Yes, finally the last touches are being added and we are ready to open our house and finca for guests. Time to pop the cork!
The first bookings are coming in and soon we are also live on Airbnb.
And, since temperatures are soaring, we are installing a swimming pool. A big round over-ground thingy, 17.4 m3, 1 m deep which will give us some refreshment during the hottest months here when we won’t make it to the beach.
In the meantime another fiesta in Almonte is in preparation.
But first I want to tell you about our experience with the Romeria, which takes place each year at Pentecost.
El Rocio – The Romeria at Pentecost, see https://rove.me/to/seville/el-rocio-pilgrimage for footage and general information.
El Rocio is a town build on sand, therefore all its streets are pure sand and predestined to be used by horses, riders and carriages.
It also is a pilgrimage town, where throughout the year the brotherhoods, ‘hermandados’, meet to prepare for the biggest of the fiestas, the Romeria, at Pentecost. Last year we were just leaving for Portugal, when the throng of carriages, waggons and riders descended upon El Rocio. This year we watched the build-up in Almonte, where children and whole families were beautifully dressed in traditional costumes and flamenco dresses. Little girls complete with flowers in their hair, lipstick and dresses. Even little boys looked like their fathers in traditional leather riding boots, cummerbund, white shirts and hats, a lovely sight.
Some of the pilgrims passed-by our entrance.
We are people that shy away from crowds. This is our excuse, for this year anyway, not to join in the festivities in El Rocio. Instead we watched the religious fervour unfold on the television. There is a whole channel devoted to going-ons in Donana, the Nature Reserve and area here which includes Almonte, Matalascanas and El Rocio and the Donana National Park. This is a very catholic celebration of the Virgin of El Rocio, La Paloma Blanca, the white dove. Every hermandado has a float, richly decorated with flowers, drawn preferably by oxen or horses or mules. There are prayers, incantations and blessings. Not really our style. And to be wedged in between nearly a million dressed-up followers in the beating sun isn’t really our idea of fun.

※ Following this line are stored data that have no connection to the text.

Computed values

- Sr$_{2}$Pt$_{3}$AuSn$_{4}$ (space group P$\bar{4}$m2): PET-OMat-S (machine-learned potential) lowest Γ-point phonon frequency excluding acoustic modes (imaginary reported as negative) -34.94 1/cm
- Y$_{2}$BiTe (space group P4/mmm): TM D(E) averaged from about 0.4 eV below to about 0.4 eV above E$_{F}$ 0.408 states/eV per atom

Simulation summary

At the r2SCAN+rVV10 level, C12H13NO3S (P21) shows an electrons per atom (filled shells, N 2p) of 3.8, a band centre from the valence band top (filled shells, N 2p) of -5.24 eV, an electrons per atom (filled shells, S 3p) of 4.0 and a band centre from the valence band top (filled shells, S 3p) of -2.56 eV.
At the DFT (r2SCAN) level, ScZr₃Ru₄ (R3̄m) shows a field gradient Vzz (Sc) of 0.07 ×10²¹ V/m², a field gradient's asymmetry (Sc) of 0.00, a quadrupole coupling size (Sc) of 0.354 MHz and a highest NQR line (Sc) of 0.076 MHz.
DFT results

* PbTiO4 (Pc): r²SCAN+rVV10 density 7.55 g/cm³, energy above competing phases 7 meV/atom, cohesive energy 5.43 eV/atom
* tetragonal N2 Ti1 Zn1 (No. 115), spin-restricted: r²SCAN density 4.92 g/cm³, cohesive energy 4.98 eV/atom
* monoclinic Al3 Cu1 O5 (No. 11): r²SCAN density 4.38 g/cm³, energy above competing phases 28 meV/atom, cohesive energy 6.03 eV/atom
* tetragonal Ag2 As4 Fe3 Hf1 (No. 129): r²SCAN+rVV10 density 8.89 g/cm³, energy above competing phases 104 meV/atom, cohesive energy 4.22 eV/atom, states at Fermi level 0.37 per eV per atom
* rhombohedral Co2 La2 S5 (No. 166): r²SCAN+rVV10 density 4.16 g/cm³, energy above competing phases 268 meV/atom, cohesive energy 5.12 eV/atom
* tetragonal Be3 In2 O4 (No. 134): r²SCAN density 4.86 g/cm³, energy above competing phases 289 meV/atom, cohesive energy 5.10 eV/atom, states at Fermi level 0.06 per eV per atom
* tetragonal Co2 Ga4 Mn1 (No. 123): r²SCAN density 7.85 g/cm³, energy above competing phases 31 meV/atom, cohesive energy 3.62 eV/atom, states at Fermi level 0.34 per eV per atom
* ZnGaAlO4 (C2/m): r²SCAN density 5.44 g/cm³, energy above competing phases 5 meV/atom, cohesive energy 5.20 eV/atom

However, we sneaked into town at sunset on the Sunday. Therefore my photos are very dark and some were too wobbly, as catching the carriages driving by or riders and lady’s on horseback proofed too much for my limited photographic talents. On this evening, an almighty downpour drenched the town and the revellers and big puddles need to be negotiated. The floats are proudly displayed in a separate tent beside the place for the bow-top caravans for families that do not own a house in El Rocio. It is very much a family festivity and there does not seem to be much alcohol involved.